Using the same one-dimensional dataset as the previous example, but instead requiring the clustering/k-means namespace:

(require '[clustering.core.k-means :as k-means])
(require '[clj-time.core :refer [after? date-time interval in-days])
(require '[clj-time.format :refer [unparse formatters])
(require '[clj-time.coerce :refer [to-long from-long])

(def test-dataset
  (hash-set
    (date-time 2013 7 21)
    (date-time 2013 7 25)
    ...)))

We still need a distance measure between two dates, but additionally, the K-Means algorithm also requires a function capable of averaging across a range of dates:

(defn distance [dt-a dt-b]
  (if (after? dt-a dt-b)
    (distance dt-b dt-a)
    (in-days (interval dt-a dt-b))))

(defn average [dates]
  (from-long
    (/ (reduce + (map to-long dates)) (count dates))))

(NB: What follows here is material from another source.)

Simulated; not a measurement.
{"subject": "A step of wet etching: the Si–Cl bond of SiCl₃–Cl, attacked in water by water, helped by HF, with 3 further water molecules", "context": "The molecule can be a dissolved product of etching. The etchant is met in dilute HF. Clusters and etchants are crossed systematically, so this needn't be a workable etch, and one step's rate isn't a film's etch rate.", "cluster_smiles": "Cl[Si:1](Cl)(Cl)[Cl:2]", "etchant_smiles": "[OH2:3].F", "numbered_atoms": "1 is the centre, 2 leaves it, and 3 or an atom like it attacks. Protons on N, O, S and halogens are free to move, so the names are of the starting forms.", "total_charge": 0, "method": {"search": "A learned potential (OrbMol-v2), with a correction for the solvent that we fitted to DFT, searched at random for the complexes, intermediates and saddles, with protons passing directly or by way of the other molecules. It kept only paths on which the named etchant breaks the named bond, though a water may bind the centre too, and which leave the cluster's other bonds whole. So an attack by another of the molecules, on another bond or on a capping group may be faster. Most of that search ran on a quicker network that we taught to copy the potential, which then refined the lowest. All structures are closed shells, so no path by way of radicals, or of the solid's own electrons and holes, was searched.", "structures_and_vibrations": "B3LYP-D4 in PySCF, in a C-PCM continuum of water with SMD's radii (but at least 2 Å for metals), then converged the lowest candidates, followed each saddle downhill to both its ends by relaxations in short steps, and gave the vibrations, by differences of its forces. Its basis is def2-SVP on H to F, and def2-TZVP on heavier atoms without the main groups' f functions, with diffuse functions on N, chalcogens and halogens. Every structure, vibration and energy here is from DFT or beyond. B3LYP-D4 can misjudge two unlike saddles by 30 kJ/mol against ωB97M-V, so one that it passed over may be lower in that method.", "energies": "Final energies are single points by PySCF, in the def2-TZVPD basis with density fitting, in SMD's continuum of water at 25 °C, with SMD18's radii for Br and I and at least 2 Å for each metal. Elements past Kr have def2's scalar-relativistic core potentials, and there is no other relativity, no spin–orbit coupling and no counterpoise correction. The second continuum is C-PCM, with 1.2 times the van der Waals radii (1.32 Å for H, and at least 2.4 Å for metals) and no surface tensions. The values in a vacuum are on the same structures. There most ions with two or more negative charges don't bind their last electrons, which only the basis holds in. CCSD(T) is a composite estimate of its basis limit in a vacuum, with ωB97M-V's solvation energy added: Hartree–Fock in quadruple zeta, MP2's correlation extrapolated from triple and quadruple zeta (both by PySCF), and Psi4's DLPNO-CCSD(T) less its local MP2 in triple zeta, with its normal cut-offs, but for a tight one on pairs and looser ones on triples. The bases are jun-cc-pV(n+d)Z for H, B to F and Al to Cl, cc-pwCVnZ for the d block, and aug-cc-pwCVnZ less its highest diffuse shell for the heavier p block, with core potentials from Cu on. The d block's outer cores and the heavier p block's d shells are correlated, and other cores are frozen. On 14 small reactions of ours, the local approximation was 0.014 eV (0.6% of their mean size) from canonical CCSD(T) on average, and at most 0.04 eV (3%), and bound every complex a little too weakly.", "charges_and_bond_orders": "Charges, Wiberg's bond orders (both in intrinsic atomic orbitals) and frontier levels are ωB97M-V's in SMD. Atoms are numbered by their lines in that point's own structure, and angles are in degrees.", "free_energies": "A free energy adds to each method's energy the zero-point and thermal terms of a rigid rotor and harmonic oscillator, with Grimme's free-rotor entropy for soft modes, at 1 mol/L. Each state is the lowest arrangement that was found for it, with no symmetry number or entropy of conformers, so values are for one bond. Changes of conformer and of hydrogen bonds, the moves of protons away from an intermediate's centre or within the reactants' and products' complexes, and a metal's uptake of water are all taken to be fast.", "barriers_and_rates": "The barrier is the largest rise in free energy along the path, from the separate reactants, their complex, or any intermediate that is reached before that rise's top. B3LYP-D4, with estimated thermal terms, judges which minima off the path are so reached, and in a few cases in 1,000 a near tie there changes the barrier by 10 to 40 kJ/mol. Rates are Eyring's, with no tunnelling or recrossing. The continuum is that of pure water at 25 °C at every temperature, which is a rough stand-in for a hot or concentrated bath, and its own entropy is counted in the energy. Bringing molecules together costs a gas's entropy here, so a barrier from the separate reactants probably grows too fast with temperature, by roughly 15 kJ/mol in 100 K, and these rates give no reliable activation energy."}, "known_errors": "These calculations missed their check against measurements, in every method. On 31 measured rates of molecules in water, ωB97M-V's barriers are 14 kJ/mol (18%) off on average, which is over a hundredfold in rate. It orders 50 of 53 clearly different pairs of molecules' rates rightly, but its differences are about as far off as the measured ones are large. Against 19 etch rates of Si, Ge and their compounds, each taken as one site's barrier, it's 29 kJ/mol (31%) off, and orders only 16 of 21 clear pairs rightly, so it doesn't predict selectivities. Its 22 activation energies are 30 kJ/mol (51%) too low on average. No molecule tested an oxidation, fluoride's attack on Si, or any bond of Si or Ge but Si–O, and nothing tested HfO₂, ZrO₂, a low-k film or any III–V compound but AlN. Water's own path also runs in such a bath, so a barrier above water's doesn't mean that this etchant slows the step. In our own tests, three new searches in place of the one, with a slightly earlier way of choosing the path, moved 102 barriers by 4 kJ/mol (6%) on average, 13 of them by over 10, and by at most 26. Converging and vibrating the structures again in a triple-zeta basis on every atom moved 21 smaller cases' barriers by 1.2 kJ/mol (1.4%) on average, and by at most 4. The forces leave out the grid's response. Adding it, on a finer grid, moved 34 structures' free energies by 0.3 kJ/mol on average (0.4% of a typical barrier), and by at most 3.", "separate_reactants": {"about": "The zero of every level is the cluster alone at 1 mol/L, and the etchant together with its waters at 1 mol/L, each in the continuum.", "cluster": {"centre":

The algorithm is initialised with some mean values randomly selected from the dataset. Note that the desired number of clusters must be specified up-front (in this case, 3):

(def means (k-means/init-means 3 test-dataset)

(def groups (k-means/cluster distance average test-dataset means 0))

(count groups)
; => 3

(map fmt (sort (groups 0)))
; => ("2012-12-26" "2012-12-28" "2013-01-16")

(map fmt (sort (groups 1)))
; => ("2013-07-01" "2013-07-14" "2013-07-21" "2013-07-25" "2013-07-31" "2013-08-03")

(map fmt (sort (groups 2)))
; => ("2012-05-28" "2012-06-02" "2012-06-06" "2012-06-07" "2012-06-09")

(Note: Because of the random initialisation of the means, the cluster orderings will be different each time evaluation occurs.)